When the Polish parents, who lived in Poland, were divorced, the Polish court made an order under which the child was to live with the mother, with gradually increasing contact to the father. A few weeks later the mother travelled to Wales with the child, and did not return. After a time the maternal grandparents also moved to Wales. The father was unable to discover the child's whereabouts for about 9 months, and Hague proceedings were not issued until almost 1 year after removal. The proceedings themselves were delayed for a significant time, as a result of the mother's claim that the father's Polish rights did not equate to rights of custody: a single joint expert was instructed, who reported that the father did not have rights of custody, but then the Polish court made a ruling that the father had been exercising rights of custody when the child was removed. Eventually the mother accepted that the removal had been in breach of the father's rights of custody. The case was then argued on the basis of the child's objections to a return. The judge noted that the 9-year-old child had now been living in jurisdiction for about 18 months, was mature, and clearly objected to a return; he considered this was an exceptional case and refused to order the summary return of the child.

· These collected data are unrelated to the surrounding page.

A neutral missing Cs atom (v_Cs) in Cs2Mn3Te4 (Ibam, orthorhombic) (36-atom simulation cell, with respect to the elemental phases) was studied in PET-OMat-S (machine-learned potential) (remark: not the ground state), where its defect formation energy equals 1.95 eV.

A neutral missing Se atom (v_Se) (site 2 of 2) in NbSe2ICl (P-1, triclinic) (30-atom simulation cell, with respect to the elemental phases) was studied in vdW-DF3-opt2 (remark: doubtful: it includes the strain energy of another functional's geometry), where its defect formation energy equals 0.58 eV.

Within hybrid DFT (HSE06), a neutral missing Ir atom (v_Ir) in IrPtCuAl (F-43m, cubic) (32-atom simulation cell, with respect to the elemental phases) (remark: doubtful: it includes the strain energy of another functional's geometry) is found to have a defect formation energy of 0.69 eV.

A neutral missing Sn atom (v_Sn) (site 2 of 3) in ordered Sn0.3125Ge0.6875 (P-4m2, tetragonal) (Sn-rich limit, 32-atom supercell) was studied in r2SCAN+D3(BJ)-ATM, where its defect formation energy equals 2.68 eV.

Within hybrid DFT (HSE06), a neutral missing Mg atom (v_Mg) in Ca4Mg (I4/m, tetragonal) (Ca-rich limit, 25-atom supercell) (remark: doubtful: it includes the strain energy of another functional's geometry) is found to have a defect formation energy of 0.59 eV.

A neutral missing Cu atom (v_Cu) (10-fold site) in Co3Cu3Al8 (P-1, triclinic) (28-atom simulation cell, with respect to the elemental phases) was studied in MACE-MPA-0 (machine-learned potential), where its defect formation energy equals 0.84 eV.

Within r2SCAN+D3(BJ)+SOC, a neutral missing Au atom (v_Au) (site 2 of 5) in ordered Ba0.5Ca0.5Au5 (Pmmm, orthorhombic) (24-atom simulation cell, with respect to the elemental phases) (remark: doubtful: it includes the strain energy of another functional's geometry) is found to have a defect formation energy of 1.05 eV.

A neutral missing Rh atom (v_Rh) in Hf2TiRh2NiAl3 (Amm2, orthorhombic) (27-atom simulation cell, with respect to the elemental phases) was studied in hybrid DFT (HSE06) (remark: doubtful: it includes the strain energy of another functional's geometry), where its defect formation energy equals 3.62 eV.

A neutral missing Fe atom (v_Fe) in Ba3SrFe2O9 (P-3m1, trigonal) (45-atom simulation cell, with respect to the elemental phases) was studied in DFT (r2SCAN) (remark: not the ground state; doubtful), where its defect formation energy equals 9.23 eV.

Within PET-OMat-S (machine-learned potential), a neutral missing Ni atom (v_Ni) (site 2 of 5) in MoNi14Ge (P4/mmm, tetragonal) (32-atom simulation cell, with respect to the elemental phases) is found to have a defect formation energy of 1.25 eV.

A neutral missing Cu atom (v_Cu) in Ti2Pt2Cu2InAl (P-4m2, tetragonal) (32-atom simulation cell, with respect to the elemental phases) was studied in r2SCAN+SOC (remark: doubtful: it includes the strain energy of another functional's geometry), where its defect formation energy equals 0.00 eV.

Within AM05, a neutral missing O atom (v_O) (4-fold site) in SrLaTi2O6 (I-42m, tetragonal) (40-atom simulation cell, with respect to the elemental phases) (remark: doubtful: it includes the strain energy of another functional's geometry) is found to have a defect formation energy of 6.12 eV.

A neutral missing Y atom (v_Y) (next to 2 Al and 2 Se) in Y4AlSe2 (P21/m, monoclinic) (28-atom simulation cell, with respect to the elemental phases) was studied in hybrid DFT (HSE06) (remark: doubtful: it includes the strain energy of another functional's geometry), where its defect formation energy equals 2.55 eV.

A neutral missing In atom (v_In) (5-fold site) in RbIn4 (I4/mmm, tetragonal) (In-rich limit, 25-atom supercell) was studied in GAM (remark: doubtful: it includes the strain energy of another functional's geometry), where its defect formation energy equals 0.46 eV.

Within hybrid DFT (HSE06), a neutral missing C atom (v_C) in Ti5Al2CN2 (R-3m, rhombohedral) (40-atom simulation cell, with respect to the elemental phases) (remark: doubtful: it includes the strain energy of another functional's geometry) is found to have a defect formation energy of 3.29 eV.

Within DFT-PBEsol, a neutral missing Sc atom (v_Sc) (site 1 of 2) in La3ScO6 (R-3, rhombohedral) (40-atom simulation cell, with respect to the elemental phases) is found to have a defect formation energy of 13.36 eV.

r2SCAN meta-GGA gives YBi3O4Se2 (space group Amm2) (+0.5% biaxial strain in the (001) plane) a frequency of the lowest Γ-point optical mode (negative values denote imaginary frequencies) of 42.30 cm⁻¹, a mean high-frequency relative permittivity of 9.074 and a direction-averaged n(0) of 3.012.
rVV10 gives L12 FeCu3 (remark: not the ground state) a compression modulus of 140 GPa.
DFT (PBEsol) gives fluorite-type PtSn2 (+2.4% equibiaxial strain in (110), other strain components zero) (remark: without LO-TO splitting) a highest-frequency Γ mode without LO–TO splitting of 133 cm⁻¹.
HSE06 hybrid DFT gives Ba2AlTaO6 (space group Fm-3m, No. 225) a ΔH_f of -3.1 eV/atom.
DFT (PBEsol) predicts that BaMgBiBr (space group R-3m, No. 166) has a ΔH_f of -1.3 eV/atom.
HSE06 hybrid DFT predicts that rock-salt MgS (space group Fm-3m) has a calculated band gap E_g of 3.8 eV.
mBEEF gives Rb2AgRhH6 (space group P-3m1, No. 164) (-4.5% equibiaxial strain in (0001), other strain components zero) an energy difference ΔE with respect to the unstrained lattice of 12.67 meV per atom and a half-trace of the in-plane stress tensor (compression negative) of -2.672 GPa.
HSE06 hybrid DFT predicts that delafossite AgAlO2 (space group R-3m, No. 166) ((10-10) in-plane biaxial strain of +0.8%) has an energy difference ΔE with respect to the unstrained lattice of 1.861 meV per atom and a half-trace of the in-plane stress tensor (compression negative) of 3.326 GPa.
DFT (PBEsol) predicts that LaTlSe2 (space group R-3m) has a mean atomic volume of 31 Å³/atom.
r2SCAN meta-GGA predicts that ZrZnCu (space group P-6m2, No. 187) (remark: doubtful) has an in-plane Drude plasma frequency of 3.267 eV.
HSE06 hybrid DFT predicts that KTaAs2 (space group I-42d) has a ΔH_f of -0.3 eV/atom.
r2SCANh gives SrSc2Te4 (space group P2/m, No. 10) a calculated band gap E_g of 1.1 eV.
r2SCAN meta-GGA gives MnGa (space group Pm-3m, No. 221) a crystallographic density D_x of 7.236 g/cm³, a mean nearest-neighbour (NN) spacing of 2.649 Å, an a of 3.058 Å and an average Ga-site bond length (8 nearest neighbors) of 2.649 Å.
r2SCAN meta-GGA predicts that RbCu2AgTeSe (space group Cm) has a m_e* of 0.41 m0.
DFT (PBEsol) gives Rb2MgCdF6 (space group Fm-3m, No. 225) (+2.25% equibiaxial strain in (001), other strain components zero) a frequency of the lowest Γ-point optical mode (negative values denote imaginary frequencies) of 67.42 cm⁻¹, a mean high-frequency relative permittivity of 2.324, a direction-averaged n(0) of 1.524 and a birefringence Δn (n_e − n_o) of -0.001.
optB86b-vdW gives Hf3SSe2Te3 (space group P3m1, No. 156) ((0001) in-plane biaxial strain of -1.5%) a density of states N(E) averaged over approximately E_F ± 0.2 eV of 0.240 states/eV per atom.
PET-OMAD-S (machine-learned potential) gives Si2CSn (space group Fmm2) (-3% biaxial strain in the (010) plane) a mean atomic volume of 18 Å³/atom.
DFT (PBEsol) predicts that Ba2ScHfO6 (space group Fm-3m, No. 225) has a mean atomic volume of 14 Å³/atom.
PBE0 predicts that NaTlFe2Se4 (space group C2, No. 5) (remark: doubtful) has a calculated band gap E_g of 2.3 eV.
r2SCAN+D3(BJ) predicts that Hf2GeS4Se2 (space group Cm, No. 8) (uniaxial [010] strain of -1.5%, laterally clamped) has a frequency of the lowest Γ-point optical mode (negative values denote imaginary frequencies) of 57.72 cm⁻¹.
DFT (PBEsol) predicts that HfZrCu (space group P4/nmm, No. 129) has a ΔH_f of -0.1 eV/atom.
r2SCAN meta-GGA predicts that CaS (space group R3m, No. 160) has a crystallographic density D_x of 2.552 g/cm³, a mean nearest-neighbour (NN) spacing of 2.848 Å, an a of 3.959 Å, a lattice parameter c of 20.75 Å and an average Ca-site bond length (6 nearest neighbors) of 2.866 Å. Experiment gives CaS (oldhamite, Fm-3m) a density of 2.58 g/cm³ (specific gravity).
r2SCAN meta-GGA gives SrLaAu2P2 (space group P-3m1, No. 164) an a of 4.296 Å, a lattice parameter c of 8.579 Å, a crystallographic density D_x of 8.265 g/cm³, a mean nearest-neighbour (NN) spacing of 2.737 Å, a shortest La–neighbor distance in the first coordination shell of 3.207 Å and a distance from lanthanum to the furthest atom in its first coordination sphere of 3.270 Å.
r2SCAN meta-GGA predicts that tetragonal CaWO4 (external pressure of 12 GPa) has a mean atomic volume of 12 Å³/atom. As measured, CaWO4 (I41/a) at ambient pressure has a volume of 13.03 Å³/atom (diffraction).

Where, in a case governed by Brussels II Revised, the parent who had been left behind in the country of habitual residence failed to obtain a summary return order, and where the court in the requesting state had been seized prior to the abduction, it was better for the disappointed parent simply to engage the Art 11 process and attain an order which must be automatically enforced in the requested state. Particularly in jurisdictions in which the appellate process could extend for 12 or more months, the disappointed parent would be strategically wiser to pursue the special process provided by Art 11 rather than the appellate process in the requested state. The court also questioned the process adopted in the instant case for resolving the issue of whether the father had rights of custody. The risks attached to the instruction of single joint experts were illustrated in this case, because the selected expert had turned out to be highly fallible, giving an unreliable opinion that had subsisted until he was cross-examined. There were sometimes difficulties with using the Art 15 route to resolve such an issue, because a number of European States had either not incorporated Art 15 into their domestic law, or, alternatively, had no experience of its operation, and the consequences of requiring one of the parties to obtain an Art 15 declaration in such states was either no beneficial result or a huge delay. This was an opportunity to draw practitioners' attention to the possibility of making greater use of the European network of specialist family judges. Practitioners and the central authority would do well to consider approaching Thorpe LJ's office in any case that raised an issue as to the domestic law in the requested state; the office would be able to offer pragmatic advice about the best route to offer in a particular case. The court granted permission to appeal, but only on the basis that case raised reportable issues, and went on to dismiss the appeal; the judge had not been taking any position in relation to the child's longer term welfare, and had been acting within his discretion.